### Questions on the material
1. List every topic that the source extract on Cauchy-Riemann geometry says one must know for a full understanding of modern CR geometry.
2. Using the source extract on Cauchy-Riemann geometry, give a short answer to each question.
(a) With what are the manifolds studied in CR geometry equipped?
(b) To whom is the amount of material required to reach competence daunting?
(c) From which elements does the book start as it moves toward advanced topics?

### Source extract

_ _ _

Cauchy-Riemann (CR) geometry is the study of manifolds equipped with a system of CR-type equations. Compared to the early days when the purpose of CR geometry was to supply tools for the analysis of the existence and regularity of solutions to the $\bar\partial$-Neumann problem, it has rapidly acquired a life of its own and has became an important topic in differential geometry and the study of non-linear partial differential equations. A full understanding of modern CR geometry requires knowledge of various topics such as real/complex differential and symplectic geometry, foliation theory, the geometric theory of PDE's, and microlocal analysis. Nowadays, the subject of CR geometry is very rich in results, and the amount of material required to reach competence is daunting to graduate students who wish to learn it.

However, the present book does not aim at introducing all the topics of current interest in CR geometry. Instead, an attempt is made to be friendly to the novice by moving, in a fairly relaxed way, from the elements of the theory of holomorphic functions in several complex variables to advanced topics such as extendability of CR functions, analytic discs, their infinitesimal deformations, and their lifts to the cotangent space. The choice of topics provides a good balance between a first exposure to CR geometry and subjects representing current research. Even a seasoned mathematician who wants to contribute to the subject of CR analysis and geometry will find the choice of topics attractive.

_ _ _

### Available data
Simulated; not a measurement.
{"formula": "Pd2Ag6Au3", "space_group": "P-1", "property": "relaxed structure and formation energy", "method": {"name": "r²SCAN", "program": "dft", "known_error": "On alloys and other crystals with few anions or none in our tests, it missed measured formation enthalpies by 0.05 eV per atom and volumes by 1.5% on average."}, "notes": ["A learned potential took the relaxation's first steps, and DFT finished it. No distortion of lower symmetry was looked for, except any that an order of spins or orbitals brings, so the crystal may be unstable against one.", "The values with spin–orbit coupling rest on a further run, with no atom moved. All the others leave it out.", "The hull is built from a list of measured and predicted phases of these elements, in the same method. Most of those were relaxed by a learned potential and then loosely by DFT, which in a few left the potential's cell as it was.", "In our tests the cohesive energies of 22 transition metals missed by 0.4 eV per atom on average, and a compound carries its elements' errors in proportion.", "The states at the Fermi level are averaged over about 0.1 eV.", "A label such as Ag1 counts that element's sites, in the structure's order.", "The formation energy is relative to fcc Pd (ferromagnetic in r²SCAN, unlike the real metal; the moments lower it by about 10 meV per atom), fcc Ag and fcc Au.", "Our list of phases has no other structure of this formula, so none was compared."], "structure": {"cell": {"a": 4.967, "b": 6.449, "c": 6.425, "alpha": 107.24, "beta": 97.29, "gamma": 104.97}, "sites": [["Pd", "2i", 0.4572, 0.8198, 0.0902], ["Ag", "2i", 0.0888, 0.3602, 0.8185], ["Ag", "2i", 0.1838, 0.7289, 0.6409], ["Ag", "2i", 0.2757, 0.0908, 0.4542], ["Au", "1a", 0, 0, 0], ["Au", "2i", 0.3661, 0.46, 0.2705]], "relaxed_in": "r²SCAN", "before_relaxation": {"source": "a calculated one from the Alexandria database", "space_group": "P-1", "cell": {"a": 5.001, "b": 6.525, "c": 6.537, "alpha": 107.33, "beta": 98.01, "gamma": 105.19}, "sites": [["Pd", "2i", 0.4573, 0.8192, 0.0898], ["Ag", "2i", 0.0885, 0.3606, 0.8185], ["Ag", "2i", 0.1832, 0.729, 0.6407], ["Ag", "2i", 0.2759, 0.0909, 0.4544], ["Au", "1a", 0, 0, 0], ["Au", "2i", 0.3668, 0.4588, 0.2698]]}}, "values": {"formation_energy_eV_per_atom": -0.095, "energy_above_hull_meV_per_atom": 9, "cohesive_energy_eV_per_atom": 3.34, "band_gap_eV": 0.0, "states_at_fermi_level_per_eV_per_atom": 0.28, "unenhanced_sommerfeld_coefficient_mJ_per_K2_per_mol_of_atoms": 0.66, "density_g_per_cm3": 13.01, "volume_Å3_per_atom": 16.84, "magnetic_order": "none", "formation_energy_with_spin_orbit_eV_per_atom": -0.095, "band_gap_with_spin_orbit_eV": 0.0, "states_at_fermi_level_with_spin_orbit_per_eV_per_atom": 0.29, "dimensions_of_bonding": 3, "is_polar": false, "nearest_neighbours_Å": {"Ag–Ag": 2.85, "Pd–Ag": 2.85, "Pd–Au": 2.85, "Ag–Au": 2.86}, "neighbours": {"Pd": "7 Ag at 2.85 to 2.92 Å, 4 Au (2 at 2.85, 1 at 2.87 and 1 at 2.88 Å) and 1 Pd at 2.85 Å [cuboctahedron]", "Ag1": "4 Au at 2.86 Å, 3 Pd (1 at 2.86, 1 at 2.87 and 1 at 2.92 Å) and 5 Ag at 2.87 to 2.91 Å [cuboctahedron]", "Ag2": "2 Pd at 2.85 and 2.86 Å, 6 Ag at 2.86 to 2.92 Å and 4 Au at 2.86 to 2.90 Å [cuboctahedron]", "Ag3": "7 Ag at 2.85 to 2.89 Å, 3 Au (1 at 2.86, 1 at 2.88 and 1 at 2.92 Å) and 2 Pd at 2.87 and 2.88 Å [cuboctahedron]", "Au1": "4 Pd (2 at 2.85 and 2 at 2.88 Å), 6 Ag (4 at 2.86 and 2 at 2.88 Å) and 2 Au at 2.91 Å [cuboctahedron]", "Au2": "2 Pd at 2.85 and 2.87 Å, 8 Ag at 2.86 to 2.92 Å and 2 Au at 2.91 Å [cuboctahedron]"}, "lowest_mixture_of_other_formulas": [{"formula": "PdAg2Au", "space_group": "P4/mmm", "share_of_atoms": 0.5, "formation_energy_eV_per_atom": -0.116, "structure_is_from": "Alexandria"}, {"formula": "PdAg5Au2", "space_group": "Pbam", "share_of_atoms": 0.364, "formation_energy_eV_per_atom": -0.09, "structure_is_from": "Alexandria"}, {"formula": "PdAg6Au5", "space_group": "Immm", "share_of_atoms": 0.136, "formation_energy_eV_per_atom": -0.095, "structure_is_from": "Alexandria"}], "energy_above_that_mixture_meV_per_atom": 9}, "notes_on_the_results": {"notes": ["The relaxed crystal is itself among the listed phases, one from Alexandria.", "No lower state came from starting with parallel or opposed spins."]}, "run_times": {"relaxation_and_ground_state": ["The learned potential PET-MAD, first guess at the structure, which DFT may not use (11 atoms): 17 s on 4 vCPUs (AMD EPYC).", "r²SCAN single point (11 atoms, 48 k-points, spin-polarised): 57 s on 4 vCPUs (Intel Xeon).", "r²SCAN single point, 14 runs: from 5 s (11 atoms, 175 k-points, light settings) to 2.2 min (22 atoms, 105 k-points, spin-polarised, light settings) on 16 vCPUs, summing to 9.0 min.", "r²SCAN relaxation (11 atoms, 240 k-points, 5 steps): 1.9 min on 16 vCPUs (Intel Xeon).", "r²SCAN single point with band energies (11 atoms, 240 k-points, bands at 634 k-points): 42 s on 16 vCPUs (AMD EPYC).", "r²SCAN single point with density of states (11 atoms, 96 k-points, 768-point k-mesh for the density of states): 17 s on 16 vCPUs (AMD EPYC).", "r²SCAN+SOC single point with density of states (11 atoms, 96 k-points, 768-point k-mesh for the density of states): 6.2 min on 16 vCPUs (AMD EPYC).", "Together these used 4.9 vCPU-hours."]}}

_ _ _

### Completed exercise
1.
- real/complex differential and symplectic geometry
- foliation theory
- the geometric theory of PDE's
- microlocal analysis

2.
(a) A system of CR-type equations.
(b) Graduate students who wish to learn the subject.
(c) The elements of the theory of holomorphic functions in several complex variables.